If you Subdivide, delete lower subs, and then reconstruct it won’t solve the problem because Zbrush will reconstruct also the lower resolution UVs, and therefore his vulnerability to deformations.

I have hit this problem before when trying to do things as a interface (icons etc) using geometry as panels to distribute the icons. As soon you subdivide the bitmap of the icons becomes evidently deformed. And the only solution for me was to delete the lower subdivisions, at least the the first 1 or 2 as after than the deformations are not noticeable.

That’s an interesting idea about deleting the lower subdivs … I’ll try that and see what the issues would be.

This all arose for me as I was trying to extract the high res from Zbrush.
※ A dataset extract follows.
We ran r²SCAN and r²SCAN+rVV10 on Tl4SiS4 (space group Cc) (remark: signs depend on the cell's orientation) and found that its EO coefficient r21 is -1.17 pm/V, its EO coefficient r33 is 0.86 pm/V, its EO coefficient r53 is 0.37 pm/V and its EO coefficient r23 is -0.04 pm/V. We ran r2SCAN on monoclinic CuNb2O6 (space group P21/c) (at 300 K) and found that its percentage ratio of third-order to harmonic forces under classical thermal sampling is 15, its percentage of the inverse lifetime of heat-carrying phonons due to four-phonon collisions is 11 and its percentage of lattice thermal conductivity from wave-like tunnelling is 15. We ran r²SCAN+rVV10 on rhombohedral ScI3 (space group R-3) and found that its highest lattice vibrational frequency is 274 cm⁻¹, its highest LO phonon frequency at Γ is 274 cm⁻¹, its arithmetic mean of the phonon frequencies is 108 cm⁻¹, its first-moment Debye temperature is 208 K, its width of the widest forbidden frequency range between phonon bands is 38 cm⁻¹ and its zero-point energy is 20.2 meV atom⁻¹. We ran r2SCAN on Ba2HoRuO6 (space group Fm-3m) (at 600 K) and found that its percentage ratio of third-order to harmonic forces under classical thermal sampling is 22, its percentage of the inverse lifetime of heat-carrying phonons due to four-phonon collisions is 25 and its percentage of lattice thermal conductivity from wave-like tunnelling is 13. When scheelite-type ZrGeO4 is calculated with r2SCAN, the binding energy E_b of the Frohlich hole polaron is 318 meV and the Fröhlich polaron binding energy E_p (electron) is 186 meV. We ran r2SCAN on orthorhombic La5Y3O12 (space group I212121) and found that its vibrational Helmholtz energy A_vib at 50 K is 51 meV atom⁻¹, its vibrational Helmholtz energy A_vib at 100 K is 49 meV atom⁻¹, its vibrational Helmholtz energy A_vib at 200 K is 38 meV atom⁻¹, its vibrational Helmholtz energy A_vib at 298 K is 18 meV atom⁻¹, its vibrational Helmholtz energy A_vib at 600 K is -83 meV atom⁻¹ and its vibrational Helmholtz energy A_vib at 1000 K is -274 meV atom⁻¹. We ran r2SCAN on orthorhombic Sn3O4 (space group Pbam) and found that its first moment of the normalized tin partial phonon density of states is 149 cm⁻¹ and its first moment of the normalized oxygen partial phonon density of states is 400 cm⁻¹. When rhombohedral CaBiO3 (space group R3) (at T = 300 K) is calculated with r2SCAN, the κ_lat (a axis) is 3.7 W/mK, the κ_ph ∥ b is 3.7 W/mK and the κ_L along c is 3.4 W/mK. We ran r2SCAN on trigonal TiSnGeO6 (space group P-31c) (at T = 600 K) and found that its κ_lat (a axis) is 6.9 W/mK, its κ_ph ∥ b is 6.9 W/mK and its κ_L along c is 7.5 W/mK. We ran r2SCAN on tetragonal SrB2C2 (space group I4/mcm) and found that its heat of formation is -0.38 eV/atom. We ran r2SCAN on hexagonal Gd3CdAlS7 (space group P63) (at T = 600 K) and found that its frequency at which the normalised accumulated lattice thermal conductivity for 100 nm crystallites reaches 50% is 35 cm⁻¹ and its frequency at which the normalised accumulated lattice thermal conductivity for 100 nm crystallites reaches 90% is 104 cm⁻¹. When rhombohedral CaCu4As2 (space group R-3m) is calculated with r²SCAN + SOC (remark: The undoped crystal's own electrons and holes change the coefficient by 10 μV/K or more up to 10²¹ per cm³ at 300 K, up to 10²¹ at 600 K and up to 10²¹ at 900 K, and the second set's often at heavier doping and lower temperature too. Those values, of which some even have their sign reversed, hang on the overlap, and on giving electrons and holes the same relaxation time. r2SCAN can close a real gap. HSE06 gives these bands no gap), the intrinsic Seebeck coefficient along the a axis at 300 K is -5 uV/K, the intrinsic Seebeck coefficient along the a axis at 600 K is -8 uV/K, the intrinsic Seebeck coefficient along the a axis at 900 K is -6 uV/K, the Seebeck coefficient along c at zero doping and T = 300 K is -23 uV/K, the Seebeck coefficient along c at zero doping and T = 600 K is -43 uV/K and the Seebeck coefficient along c at zero doping and T = 900 K is -60 uV/K. We ran r²SCAN and HSE06 on tetragonal Ag3F4 (space group I-42d) and found that its square of the largest thickness-shear coupling factor k is 1.4 %, its maximum e_31,f of a clamped film is 0.19 C m⁻² and its highest figure of merit for piezoelectric energy harvesting is 0.25 GPa. We ran r²SCAN+rVV10 and r²SCAN on AgAuAl2Te4 (space group I-4) and found that its square of the largest thickness-shear coupling factor k is 1.3 %, its maximum e_31,f of a clamped film is 0.19 C m⁻² and its highest figure of merit for piezoelectric energy harvesting is 0.37 GPa. We ran r2SCAN on cubic Ca6RuO8 (space group Fm-3m) and found that its first moment of the normalized calcium partial phonon density of states is 238 cm⁻¹, its first moment of the normalized ruthenium partial phonon density of states is 233 cm⁻¹ and its first moment of the normalized oxygen partial phonon density of states is 385 cm⁻¹. We ran r2SCAN on Ta3Ga2 (space group P4/mbm) and found that its electrical resistivity along the a axis at 300 K is 25 μΩ-cm and its ρ_c(300 K) is 11 μΩ-cm. We ran r2SCAN on alpha-ZnP2 (space group P43212) and found that its binding energy E_b of the Frohlich hole polaron is 5 meV and its Fröhlich polaron binding energy E_p (electron) is 9 meV. We ran r²SCAN+U on trigonal MnAs2O6 (space group P-31m) and found that its Δa/a_0 in percent at a ΔV/V_0 of 1% is 0.19 and its percent change in lattice parameter c per 1% change in volume is 0.62. When conduction electrons in orthorhombic Mg2CdZn2Se5 (space group Imm2) is calculated with r²SCAN + SOC, the Seebeck coefficient (1e+18 cm⁻³ doping, 600 K) is -356 uV/K, the Seebeck coefficient (1e+19 cm⁻³ doping, 600 K) is -172 uV/K and the Seebeck coefficient (1e+20 cm⁻³ doping, 600 K) is -53 uV/K. We ran r2SCAN on Ca3Lu4O9 (space group R3) and found that its rms displacement of Ca along c at 298 K is 0.096 Å, its 298 K rms displacement ⟨u_⊥c²⟩^(1/2) of calcium atoms is 0.082 Å, its rms displacement of Lu along c at 298 K is 0.064 Å, its 298 K rms displacement ⟨u_⊥c²⟩^(1/2) of lutetium atoms is 0.067 Å, its rms displacement of O along c at 298 K is 0.092 Å and its 298 K rms displacement ⟨u_⊥c²⟩^(1/2) of oxygen atoms is 0.087 Å. When orthorhombic Bi2SeS2 (space group Immm) is calculated with r²SCAN+rVV10 and r²SCAN, the vibrational frequency with the highest IR intensity is 68 cm⁻¹, the integrated IR intensity (strongest peak) is 2895 km/mol, the total integrated IR intensity is 6121 km/mol and the highest LO frequency of the IR-active modes is 263 cm⁻¹. When holes in NaBa4CuO4(CO3)2 (space group I-42m) is calculated with r²SCAN + SOC, the Seebeck coefficient (1e+18 cm⁻³ doping, 600 K) is 690 uV/K, the Seebeck coefficient (1e+19 cm⁻³ doping, 600 K) is 491 uV/K, the Seebeck coefficient (1e+20 cm⁻³ doping, 600 K) is 293 uV/K and the Seebeck coefficient (1e+21 cm⁻³ doping, 600 K) is 103 uV/K. When tetragonal Sb2O(SO4)2 (space group P41212) is calculated with HSE06, the electronic dielectric constant is 3.09, the n is 1.76, the optical birefringence is 0.094, the reflectivity below the band gap is 0.075 and the electronic polarizability volume is 18.8 Å³ per formula unit. We ran r2SCAN on cubic Zr3SnO8 (space group P-43m) and found that its highest LO frequency of the IR-active modes is 728 cm⁻¹.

Simulation summary

Calculations on the reaction Si-Si + HCl → Si-Cl + H-Si of one molecule with one Si-Si bond in hydrogenated amorphous silicon carbide (SiC:H) with 42% H (modelled as Si40C44H60) (at one 2.39 Å bond picked as typical, with the attacked Si bonded to 2 C and 2 Si, and the leaving Si to 1 H, 2 C and 1 Si at angles of 98°, 116° and 116° to the bond, in the product) with r2SCAN+rVV10 (remark: the glass is a bond-switching model) yield a Si–Si distance between the attacked center and the leaving atom of 3.61 Å, a d(Si–Cl) between the attacked atom and the Cl from the molecule of 2.11 Å, a separation between the incoming molecule's Cl and the transferred H of 2.49 Å and a leaving Si–transferred H separation of 1.47 Å.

I wanted to use this mesh to paint on in Mari, I’d then project the textures onto the low mesh in Maya and hopefully see a 1-1 line up. This didn’t work out however and no matter what I did I couldn’t get nice clean UVs at both the low and high levels … certainly not that matched up.

If Zbrush added opensubdiv smoothing even if only for the UVs then this problem could be fixed, as long as they offered the same boundary smoothing options as Maya and the other software. But as you mentioned elsewhere the way Zbrush is architect-ed may mean this is not be possible.

Currently I’ve decided to give up for now and go with recreating a high level mesh in Maya using the displacement maps … I can then paint on this in Mari and get a very accurate line up.